In 2009, he tossed a $33-million SEC settlement of a white-collar case with Bank of America, calling it "a contrivance designed to provide the S.E.C. with the facade of enforcement and the management of the Bank with a quick resolution of an embarrassing inquiry." The parties later agreed to a higher fine and stricter terms. And in 2011 he rejected a $285-million consent decree Citigroup entered with the SEC. That rejection is still being pondered by a federal appeals court.
"Companies do not commit crimes," Rakoff observes; "only their agents do...So why not prosecute the agent who actually committed the crime?" He's witheringly skeptical of prosecutions of corporations, which usually yield some nominal fines and an agreement that the company set up an internal "compliance" department. "The future deterrent value of successfully prosecuting individuals far outweighs the prophylactic benefits of imposing internal compliance measures that are often little more than window-dressing."
He notes ... in the 1980s, the government convicted more than 800 individuals, including top executives, in the savings-and-loan scandal, and a decade later successfully prosecuted the top executives of Enron and WorldCom.

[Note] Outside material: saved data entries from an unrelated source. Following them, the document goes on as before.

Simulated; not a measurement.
{"formula": "La2YAs3", "space_group": "P-3m1", "property": "orbital make-up of the electronic states", "method": {"name": "r²SCAN+rVV10, with Löwdin's projections of the states", "program": "our DFT code", "known_error": "In our tests on 61 crystals, our DFT code and VASP agreed within 0.05 eV on a centre and 1 point on a share nine times in ten, but another choice of orbitals often changes a share by 10 to 60% of itself, and typically moves a centre by 0.1 eV, or by 0.3 for an early metal's d and 0.7 for a metal's p."}, "notes": ["Our DFT code projects the states on free atoms' orbitals, made orthogonal by Löwdin's method, and our own script averages over energy, so counts and shares are approximate.", "A shell's centre is the mean energy of the middle 80% of its filled states, over all its element's atoms, and its marks are the means around their 10% and 90% points. Its count includes its share of the bonds, so a formally empty shell has one too.", "Energies are from the Fermi level, and states are counted down to −12 eV, or −17 for La 5d, Y 4d, As 4s and As 4p. A shell may have gaps between its marks, so its centre is a mean and needn't be a level. Weight in a distant band can pull a mark far out, and the centre too.", "Densities of states are of both spins, and are converged to about 5%, except beside narrow peaks and in dips. Those at the Fermi level are averaged over about 0.1 eV, so beside a steep edge they take in its tail.", "The rest of the states lies in shells that aren't named, such as most elements' outer s, or in no orbital, as between the atoms. Most metals' empty p shells aren't projected on, so their neighbours' counts and shares take in part of that weight.", "The d shells of La and Y are wide enough to take in part of the neighbours' states, so their weight in the filled states and at the Fermi level can be too high.", "The f shell of La is empty in the free atom, so its count is mixed in from other states, and its weight in the filled states and at the Fermi level depends much on the projection."], "caution": "The crystal's structure or ground state is in some doubt; see the notes after the results.", "values": {"filled_shells": {"La 5d": {"electrons_per_atom": 1.9, "centre_eV": null, "lower_mark_eV": null, "upper_mark_eV": -1.0}, "La 4f": {"electrons_per_atom": 0.2, "centre_eV": -1.27, "lower_mark_eV": -4.3, "upper_mark_eV": -0.5}, "Y 4d": {"electrons_per_atom": 1.8, "centre_eV": null, "lower_mark_eV": null, "upper_mark_eV": -1.0}, "As 4s": {"electrons_per_atom": 1.5, "centre_eV": -9.77, "lower_mark_eV": -10.4, "upper_mark_eV": -9.4}, "As 4p": {"electrons_per_atom": 4.0, "centre_eV": -1.78, "lower_mark_eV": -3.0, "upper_mark_eV": -0.9}}, "states_at_the_fermi_level_per_eV_per_atom": 0.048, "mean_states_per_eV_per_atom_in_ranges_from_the_fermi_level": {"−1.5 to 0 eV": 0.73, "−0.3 to 0 eV": 0.065, "0 to 0.3 eV": 0.045, "0 to 1.5 eV": 0.2}, "shares_at_the_fermi_level_percent": {"As 4p": 50, "La 5d": 27, "Y 4d": 11, "La 4f": 9, "the rest": 2}, "states_at_the_fermi_level_per_eV_per_atom_of_its_element": {"La 5d": 0.039, "La 4f": 0.013, "Y 4d": 0.032, "As 4s": 0.0, "As 4p": 0.049}}, "structure": {"cell": {"a": 4.281, "c": 10.482}, "sites": [["La", "2d", "1/3", "2/3", 0.3268], ["Y", "1a", 0, 0, 0], ["As", "1b", 0, 0, 0.5], ["As", "2d", "1/3", "2/3", 0.8451]], "relaxed_in": "r²SCAN+rVV10", "starting_structure": "a calculated one from the Open Quantum Materials Database"}, "ground_state": {"method": "r²SCAN+rVV10", "program": "our DFT code", "energy_above_hull_meV_per_atom": 12, "magnetic_order": "none"}, "notes_on_the_results": {"notes": ["Part of La 5d lies far down, among the s bands, which pull its lower mark down to −8.8 eV, and can pull its centre too, which comes out at −2.42 eV, so neither is given as a value.", "Part of Y 4d lies far down, among the s bands, which pull its lower mark down to −8.7 eV, and can pull its centre too, which comes out at −2.39 eV, so neither is given as a value.", "Within 1.5 eV of the Fermi level the density of states, per eV and atom and averaged over about 0.1 eV, is highest (1.76) at the lower end of that range. Within 1.5 eV of the Fermi level it is lowest (0.031) at +0.05 eV.", "The remaining notes are on the crystal's structure and ground state.", "The ground state's bands, in r²SCAN+rVV10, touch or overlap only slightly, and that functional can close a real gap."]}, "run_times": {"this_property": ["Our DFT code, r²SCAN+rVV10 single point with density of states (6 atoms, 400 k-points, 2,268-point k-mesh for the density of states): 14 s on 16 vCPUs (AMD EPYC)."]}}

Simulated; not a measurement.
{"material": "amorphous In₇₈Zn₁₃Sn₉ oxide", "nominal_atomic_percent": {"In": 31.45, "O": 59.68, "Sn": 3.63, "Zn": 5.24}, "how_its_cells_were_made": "The learned potential PET-MAD-S 1.6 cooled 6 melts of about 102 atoms (starting temperature 3300 to 3700 K) at 72 to 230 K/ps, with its pressure corrected to DFT's, to 45% of their starting temperature, and then to 300 K in a few ps. VASP, in r²SCAN+rVV10 without spin, then relaxed each glass's atoms and volume at 0 K. Springs kept the hot anions from pairing. So fast a quench leaves more disorder than a real glass has, and the composition may really crystallise or unmix.", "cell": "Number 4 of 6. One cell's values scatter about the glass's.", "atoms_in_the_cell": {"In": 32, "O": 61, "Sn": 4, "Zn": 5}, "structure": {"method": "A learned potential's quench, last relaxed in r²SCAN+rVV10 by our DFT code.", "cubic_cell_side_angstrom": 10.993, "positions_angstrom": {"In": [[6.6, 2.56, 10.91], [7.08, 6.43, 0.73], [9.37, 3.48, 1.26], [5.61, 10.27, 4.69], [3.74, 6.49, 6.89], [8.57, 10.98, 5.93], [3.71, 1.65, 2.09], [6.56, 4.21, 2.81], [2.94, 4.38, 3.84], [8.31, 0.78, 2.89], [6.93, 8.85, 8.33], [3.1, 10.96, 9.84], [1.09, 2.54, 9.8], [4.44, 7.6, 3.16], [0.24, 2.38, 3.87], [3.86, 3.8, 8.85], [1.34, 7.54, 1.34], [6.15, 10.31, 0.41], [0.74, 4.49, 6.72], [4.44, 7.88, 10.1], [3.98, 5.29, 0.53], [10.67, 9.37, 3.5], [2.84, 1.83, 6.53], [8.68, 3.04, 6.07], [9.65, 4.46, 9.25], [9.94, 5.66, 3.76], [5.97, 1.17, 7.94], [6.85, 5.91, 5.45], [2.51, 10.13, 4.29], [0.52, 0.49, 1.19], [9.59, 6.85, 6.86], [0.67, 9.96, 7.21]], "O": [[4.85, 5.73, 9.49], [7.14, 3.86, 4.86], [1.83, 3.11, 5.27], [9.45, 1.47, 4.72], [4.13, 8.92, 5.24], [5.89, 4.42, 0.8], [7.93, 5.58, 10.0], [2.42, 7.13, 10.5], [7.96, 1.62, 7.42], [5.19, 1.23, 0.75], [10.96, 4.0, 10.91], [2.6, 8.53, 2.79], [8.41, 7.79, 1.57], [4.18, 9.68, 0.1], [10.91, 3.1, 8.11], [10.47, 8.4, 7.83], [4.9, 8.02, 8.02], [5.01, 7.02, 1.1], [8.35, 5.17, 2.14], [6.02, 9.06, 3.05], [5.93, 6.17, 3.61], [8.1, 10.53, 1.17], [1.56, 9.69, 9.16], [2.78, 3.84, 10.66], [7.52, 2.5, 1.91], [8.79, 9.79, 9.46], [7.53, 7.05, 7.44], [0.13, 7.3, 3.06], [2.75, 1.93, 8.63], [2.52, 5.64, 2.04], [10.88, 4.21, 2.66], [10.76, 0.92, 10.2], [2.72, 4.7, 7.41], [6.87, 0.89, 4.49], [8.55, 6.93, 4.79], [2.28, 1.12, 0.39], [5.89, 3.27, 8.96], [10.25, 3.95, 5.2], [2.08, 2.85, 2.57], [2.38, 10.86, 6.37], [4.55, 10.73, 8.37], [4.69, 3.3, 3.36], [4.02, 0.5, 3.82], [4.84, 2.14, 6.49], [6.62, 8.38, 10.35], [8.75, 9.84, 4.07], [8.63, 2.75, 10.19], [2.23, 7.8, 7.43], [6.97, 0.66, 9.75], [6.8, 10.14, 6.68], [10.96, 5.87, 8.37], [10.73, 7.6, 10.73], [10.05, 0.23, 7.4], [10.1, 1.68, 2.08], [10.85, 9.55, 1.39], [8.36, 4.64, 7.45], [0.82, 9.08, 5.19], [5.47, 5.28, 6.83], [0.17, 6.22, 5.61], [0.93, 0.23, 3.35], [3.18, 6.24, 4.78]], "Sn": [[0.95, 7.62, 9.06], [6.65, 5.27, 8.49], [9.03, 0.86, 9.15], [9.26, 9.0, 0.24]], "Zn": [[3.71, 9.4, 7.18], [1.5, 7.29, 4.72], [1.34, 4.22, 1.3], [5.68, 2.41, 4.82], [7.75, 8.23, 3.36]]}}, "density": {"method": "The volume that VASP's r²SCAN+rVV10 gave after the learned potential's quench.", "known_error": "It was 4% from the measured density (root mean square) in 45 oxide glasses and dense films.", "g_per_cm3": 6.82}, "thermal_conductivity": {"method": "Calculated by the harmonic theory of Allen and Feldman, in r²SCAN+rVV10 without spin, by our plane-wave PAW DFT code. That relaxed the cell's atoms again at its volume, to 0.003 eV/Å, and found its force constants by perturbation theory, at 500 eV and Γ. They were interpolated to 4×4×4 wavevectors, with the long-ranged forces of the Born charges. A mode's diffusivity sums its couplings to the others by the heat flux, and we gave that sum's delta function a Gaussian's standard deviation of 0.98 meV, which is four spacings of the lower half of the modes. The modes have Bose–Einstein statistics, and the structure is frozen at every temperature. Anharmonicity, the long free paths of sound waves, any electrons' heat and a film's interfaces are left out.", "known_error": "It usually reads low, and it failed its check on films. For about 55 bulk oxide glasses at room temperature, it gave a median 0.8 of the measured value, and 0.65 to 1.1 for eight in ten. About a quarter of those were measured as diffusivities, which we multiplied by our own heat capacities. For 19 oxide and nitride films the median was 0.8 too, but that range was 0.5 to 1.6, and it predicted the changes between one laboratory's films no better than assuming none. In–Zn and In–Ga–Zn oxides read 0.45 to 0.75, and no oxide of Hf or Zr could be checked. Other temperatures are nearly unchecked, and the cold values can be much lower still, as Si₃N₄'s was at 100 K.", "at_300_k_w_per_m_k": 0.828, "along_x_y_and_z_at_300_k_w_per_m_k": [0.901, 0.778, 0.806], "by_temperature_w_per_m_k": {"100 K": 0.463, "150 K": 0.611, "200 K": 0.712, "250 K": 0.781, "300 K": 0.828, "400 K": 0.884, "500 K": 0.914, "600 K": 0.932}}, "dielectric_response": {"method": "Perturbation theory in r²SCAN+rVV10 by our DFT code, on a shifted 2×2×2 mesh, with the ions' part from the harmonic modes at Γ. One soft mode can dominate that part in a cell.", "known_error": "These weren't themselves checked against measurements. In 356 oxide cells both constants were a median 2% above those of a method in VASP, whose static constant erred by about 25% against measured oxides. That one was 1.6 to 1.8 times too high for five of nine films with much La or Zr, and only 0.4 to 0.6 of the four highest measured constants, those of Nb₂O₅, SrTa₂O₆, LaLuO₃ and a bismuth borate.", "electronic_dielectric_constant": 4.6, "static_dielectric_constant": 16.7, "mean_born_charges_e": {"In": 3.26, "O": -2.16, "Sn": 4.1, "Zn": 2.2}}, "notes_on_the_results": {"remarks": ["3 of the 6 melts showed Bragg peaks at first, and ended amorphous only when cooled again, faster."]}, "run_times": ["r²SCAN+rVV10 relaxation, perturbation theory with a field and Allen–Feldman sums in our DFT code (102 atoms): 782 s on 16 vCPUs (AMD EPYC)."]}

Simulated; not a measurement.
{"formula": "Ag3Ga2AlSe6", "space_group": "I-4", "property": "electronic permittivity and Born charges", "method": {"name": "HSE06 perturbation theory, with the ions held, on the structure from r²SCAN", "program": "dft", "known_error": "In our tests of HSE06 on 19 crystals without moments, the electronic permittivity was typically 2% from the measured one, and at worst 35% too low."}, "notes": ["The indices and the reflectance, at normal incidence, hold well below the gap and above the vibrations, and the polarisability is by Clausius and Mossotti's relation. A single permittivity is a mean over directions, and the single index and the reflectance follow from the mean electronic permittivity. The principal indices are listed lowest first, and the birefringence is their spread.", "Tensors have x along a and y in the plane of a and b, and a Born tensor is that of the atom at its site's listed position, with a row for each direction of the field. An element's sites are numbered in the structure's order.", "The structure's stability wasn't tested in HSE06.", "The remaining notes are on the crystal's structure and ground state.", "r²SCAN puts Cu's and Ag's filled d levels too high, so such a compound's gap is typically 0.6 to 1.1 eV too narrow, and can close."], "caution": "Some of these results are doubtful; see the notes after them.", "values": {"electronic_permittivity": 6.56, "refractive_index": 2.56, "principal_refractive_indices": [2.534, 2.576, 2.576], "birefringence": 0.042, "reflectance_below_the_gap": 0.192, "electronic_polarisability_Å3_per_formula_unit": 46.1, "electronic_permittivity_tensor": [[6.64, 0, 0], [0, 6.64, 0], [0, 0, 6.42]], "born_charges_e": [{"site": "Ag1", "mean": 1.19, "tensor": [[1.28, -0.05, 0], [0.05, 1.28, 0], [0, 0, 1.0]]}, {"site": "Ag2", "mean": 1.16, "tensor": [[1.28, 0.05, 0], [-0.05, 1.28, 0], [0, 0, 0.93]]}, {"site": "Ag3", "mean": 1.18, "tensor": [[1.29, -0.07, 0], [0.03, 1.28, 0], [0, 0, 0.96]]}, {"site": "Ag4", "mean": 1.18, "tensor": [[1.27, 0.02, 0], [-0.03, 1.26, 0], [0, 0, 1.01]]}, {"site": "Ga1", "mean": 2.75, "tensor": [[2.67, -0.13, 0], [0.13, 2.67, 0], [0, 0, 2.91]]}, {"site": "Ga2", "mean": 2.69, "tensor": [[2.68, 0.33, 0], [-0.33, 2.68, 0], [0, 0, 2.71]]}, {"site": "Ga3", "mean": 2.71, "tensor": [[2.72, -0.29, 0], [0.19, 2.62, 0], [0, 0, 2.8]]}, {"site": "Al", "mean": 2.58, "tensor": [[2.49, 0.41, 0], [-0.39, 2.5, 0], [0, 0, 2.74]]}, {"site": "Se1", "mean": -1.94, "tensor": [[-1.76, -0.06, 0.01], [0.05, -2.13, 0.7], [-0.06, 0.59, -1.92]]}, {"site": "Se2", "mean": -1.93, "tensor": [[-1.74, -0.06, -0.03], [0.07, -2.13, 0.69], [-0.08, 0.61, -1.92]]}, {"site": "Se3", "mean": -1.91, "tensor": [[-1.73, 0, -0.04], [0.01, -2.18, 0.72], [-0.03, 0.61, -1.81]]}]}, "structure": {"cell": {"a": 6.013, "c": 32.902}, "sites": [["Ag", "2a", 0, 0, 0], ["Ag", "2c", 0, 0.5, 0.25], ["Ag", "4e", 0, 0, 0.3341], ["Ag", "4f", 0, 0.5, 0.5832], ["Ga", "2b", 0, 0, 0.5], ["Ga", "2d", 0, 0.5, 0.75], ["Ga", "4e", 0, 0, 0.1667], ["Al", "4f", 0, 0.5, 0.0832], ["Se", "8g", 0.2147, 0.2506, 0.1244], ["Se", "8g", 0.2151, 0.251, 0.4581], ["Se", "8g", 0.2182, 0.2505, 0.7918]], "relaxed_in": "r²SCAN", "starting_structure": "a guess, made by putting other elements into another crystal's structure, and relaxing or resizing it with learned potentials"}, "ground_state": {"method": "r²SCAN", "program": "dft", "energy_above_hull_meV_per_atom": 0, "magnetic_order": "none"}, "notes_on_the_results": {"notes": ["Those differ slightly, which adds to the error of any difference between the runs, and can by itself fail a check.", "The field's k-mesh was a little too coarse. So HSE06's response is corrected by two thirds of the change that r²SCAN shows from that mesh to a converged one, since HSE06's electronic permittivity changed by about that share in our tests. Uncorrected, the mean electronic permittivity is 6.39.", "Where the gap without exact exchange is narrow or closed, as it is here, HSE06's electronic permittivity can be far off."]}, "run_times": {"this_property": ["HSE06 single point (24 atoms, 25 k-points): 1.8 min on 16 vCPUs (AMD EPYC).", "HSE06 DFPT permittivity and Born charges with their ground state (24 atoms, 25 k-points): 64 min on 32 vCPUs (AMD EPYC).", "r²SCAN DFPT permittivity and Born charges with their ground state (24 atoms, 25 k-points): 7.3 min on 16 vCPUs (AMD EPYC).", "r²SCAN DFPT permittivity and Born charges with their ground state (24 atoms, 49 k-points, further k-points of its own for the field's response): 2.6 min on 16 vCPUs (AMD EPYC).", "Together these used 37 vCPU-hours."]}}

He dismisses the Department of Justice rationale that proving "intent" to defraud in the financial crisis cases is difficult: There's plenty of evidence in the public record that banking executives knew the mortgage securities they were hawking as AAA were junk.
Rakoff posits that there are several reasons for the lack of prosecutions. One is that the FBI and SEC are both understaffed because of budget cuts, and in the FBI's case with the diversion of much of its workforce to anti-terrorism efforts after 9/11. And he speculates that the government may feel abashed at its own complicity in the crisis, arising from the easing of financial and mortgage regulations over the years.
What's been lacking, Rakoff finds, is the political will and government resources to bring individuals before the bar of justice. Although millions of Americans are still suffering the financial consequences of the crisis, Rakoff suggests that the failure of the justice system may do even more lasting damage to the fabric of American society. His warning should be heeded, before it's too late.